Work to complete ▸ Copy nothing but the lines below running from the line containing "According to HSE06+D3, olivine" through the line containing "At the DD-r²SCANH", both end lines included.

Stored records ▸
Calculated properties

At the vdW-DF3-opt2 level, ZnBr2 (space group I41/acd, #142) shows a computed lowest direct bandgap of 2.88 eV.

According to G0W0@r²SCAN, plus r²SCAN's shift by spin-orbit coupling, KAg11V4O16 (space group Pbca) (on the r2SCAN structure) has a computed lowest direct bandgap of 2.11 eV.

At the HSE06 level, Pb2O3 (space group P21/c, #14) shows a computed lowest direct bandgap of 2.30 eV.

As measured, As2Te3 (C2/m) has a band gap of 1.0 eV (monoclinic, 0 K). At the LAK level, α-As2Te3 (space group C2/m, #12) shows a computed lowest direct bandgap of 0.54 eV.

When ZnCs2Ge3Te8 (P212121) is measured, the band gap is 1.07 eV (orthorhombic). According to G0W0@r²SCAN, ZnCs2Ge3Te8 (space group P212121, #19) (after r2SCAN+rVV10 structural relaxation) has a computed lowest direct bandgap of 1.40 eV.

At the r2SCAN level, Pb2VO8Se2Cl (space group P21, #4) shows a computed lowest direct bandgap of 1.69 eV.

At the HSE06 with spin-orbit coupling level, SnZnCu2S4 (space group I-4, #82) (based on the r2SCAN crystal structure) shows a computed lowest direct bandgap of 1.31 eV.

According to PBE, red bronze Mo3KO9 (space group C2/m, #12) has a computed lowest direct bandgap of 0.71 eV.

In experiments on Si (Fd-3m), the smallest direct gap is 3.35 eV (diamond, 0 K, at zone centre). According to HSE06 with spin-orbit coupling, c-Si (based on the r2SCAN crystal structure) has a computed lowest direct bandgap of 3.27 eV.

According to HSE06+D3, olivine MnLiPO4 (remark: D3 may have made this false) has a computed lowest direct bandgap of 5.58 eV.

At the r²SCANh level, BaSm2ZnO5 (space group Pnma) (remark: 4f levels left out) shows a computed lowest direct bandgap of 4.37 eV.

In the lab, NbBiO4 (P-1) shows a band gap of 3.36 eV (powder, diffuse reflectance). According to HSE06, corrected for spin-orbit coupling, NbBiO4 (space group Pnna, #52) has a computed lowest direct bandgap of 4.30 eV.

In experiments on InGaO3 (β-Ga2O3 type, C2/m), the band gap is 3.3 eV (approximate). At the B3LYP level, hexagonal InGaO3 (space group P63/mmc) (on the r2SCAN structure) shows a computed lowest direct bandgap of 3.81 eV.

According to r²SCANh, TiCu3LiS4 (space group P-43m, #215) (based on the r2SCAN crystal structure) has a computed lowest direct bandgap of 2.83 eV.

According to r2SCAN, ferroselite (FeSe2) has a computed lowest direct bandgap of 1.30 eV.

At the DD-r²SCANH with spin-orbit coupling level, CdBiO2Cl (space group P21/m, #11) (after r2SCAN+rVV10 structural relaxation) shows a computed lowest direct bandgap of 5.03 eV.

As measured, SnGa4Se7 (Pc) has a band gap of 2.55 eV. According to LDA, SnGa4Se7 (space group Pc, #7) has a computed lowest direct bandgap of 1.74 eV.

At the r²SCANh level, CuHgSe2O6 (space group P21/c, #14) (based on the r2SCAN crystal structure) shows a computed lowest direct bandgap of 3.18 eV.

In experiments on LiGaTe2 (I-42d), the band gap is 2.41 eV (chalcopyrite, single crystal, 298 K). According to HSE06 with spin-orbit coupling, chalcopyrite LiGaTe2 (space group I-42d) (on the r2SCAN+rVV10 structure) has a computed lowest direct bandgap of 2.37 eV.

When Sb5O7I (P21/c) is measured, the optical gap is 3.3 eV (2MC, single crystal, 298 K, optical absorption edge). According to r²SCANh, Sb5O7I (space group P21/c, #14) has a computed lowest direct bandgap of 3.73 eV.

When Rh2S3 (Pbcn) is measured, the band gap is 0.8 eV (orthorhombic, thermal gap). At the r²SCANh level, bowieite (Rh2S3) shows a computed lowest direct bandgap of 1.10 eV.

At the G0W0@r²SCAN level, VAgRb2S4 (space group Fddd, #70) (after r2SCAN+rVV10 structural relaxation) shows a computed lowest direct bandgap of 2.85 eV.

Experiment gives HfO2 (P21/c) a smallest direct gap of 5.61 eV (monoclinic, powder, 300 K, diffuse reflectance). At the HSE06 with spin-orbit coupling level, monoclinic HfO2 (space group P21/c) (on the r2SCAN structure) shows a computed lowest direct bandgap of 5.76 eV.

In experiments on TlI (Cmcm), the band gap is 2.8 eV. According to rVV10, CsCl-type TlI (space group Pm-3m) has a computed lowest direct bandgap of 1.89 eV.

When Ga4BaSe7 (Pc) is measured, the band gap is 2.73 eV. According to r²SCAN0, Ga4BaSe7 (space group Pc, #7) (after r2SCAN+rVV10 structural relaxation) has a computed lowest direct bandgap of 3.55 eV.

In experiments on NiO (R-3m), the band gap is 4.0 eV (powder, O K-edge x-ray emission and absorption). According to r²SCAN0, NiO (space group Fm-3m, #225) has a computed lowest direct bandgap of 6.60 eV.

In the lab, GeO2 (P42/mnm) shows a band gap of 4.6 eV (rutile). At the HSE06 level, rutile GeO2 (space group P42/mnm, #136) shows a computed lowest direct bandgap of 3.82 eV.

Experiment gives Nb6K4O17 (Pna21) a band gap of 3.4 eV (layered structure). At the r²SCAN+D4 level, Nb6K4O17 (space group Pna21, #33) shows a computed lowest direct bandgap of 3.32 eV.

Experimentally, KClO4 (Pnma) has a band gap of 6.0 eV (approximate value). At the r²SCAN+D3 level, orthorhombic KClO4 shows a computed lowest direct bandgap of 6.87 eV.

According to HSEsol, In2Ba2Se5 (space group Pbca, #61) has a computed lowest direct bandgap of 2.33 eV.

Measurements on SmTe (Fm-3m) find a band gap of 0.63 eV (cubic, 4f-5d transition). At the PBE0 level, rock-salt SmTe (space group Fm-3m) (4f electrons in the valence, on the r2SCAN+U structure) shows a computed lowest direct bandgap of 1.76 eV.

Measurements on ThOSe (P4/nmm) find a band gap of 1.65 eV (single crystal, single-crystal optical absorption). At the DD-RSH-CAM with spin-orbit coupling level, ThOSe (space group P4/nmm) (on the r2SCAN structure) shows a computed lowest direct bandgap of 1.53 eV.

Exercise solution ▸
According to HSE06+D3, olivine MnLiPO4 (remark: D3 may have made this false) has a computed lowest direct bandgap of 5.58 eV.

At the r²SCANh level, BaSm2ZnO5 (space group Pnma) (remark: 4f levels left out) shows a computed lowest direct bandgap of 4.37 eV.

In the lab, NbBiO4 (P-1) shows a band gap of 3.36 eV (powder, diffuse reflectance). According to HSE06, corrected for spin-orbit coupling, NbBiO4 (space group Pnna, #52) has a computed lowest direct bandgap of 4.30 eV.

In experiments on InGaO3 (β-Ga2O3 type, C2/m), the band gap is 3.3 eV (approximate). At the B3LYP level, hexagonal InGaO3 (space group P63/mmc) (on the r2SCAN structure) shows a computed lowest direct bandgap of 3.81 eV.

According to r²SCANh, TiCu3LiS4 (space group P-43m, #215) (based on the r2SCAN crystal structure) has a computed lowest direct bandgap of 2.83 eV.

According to r2SCAN, ferroselite (FeSe2) has a computed lowest direct bandgap of 1.30 eV.

At the DD-r²SCANH with spin-orbit coupling level, CdBiO2Cl (space group P21/m, #11) (after r2SCAN+rVV10 structural relaxation) shows a computed lowest direct bandgap of 5.03 eV.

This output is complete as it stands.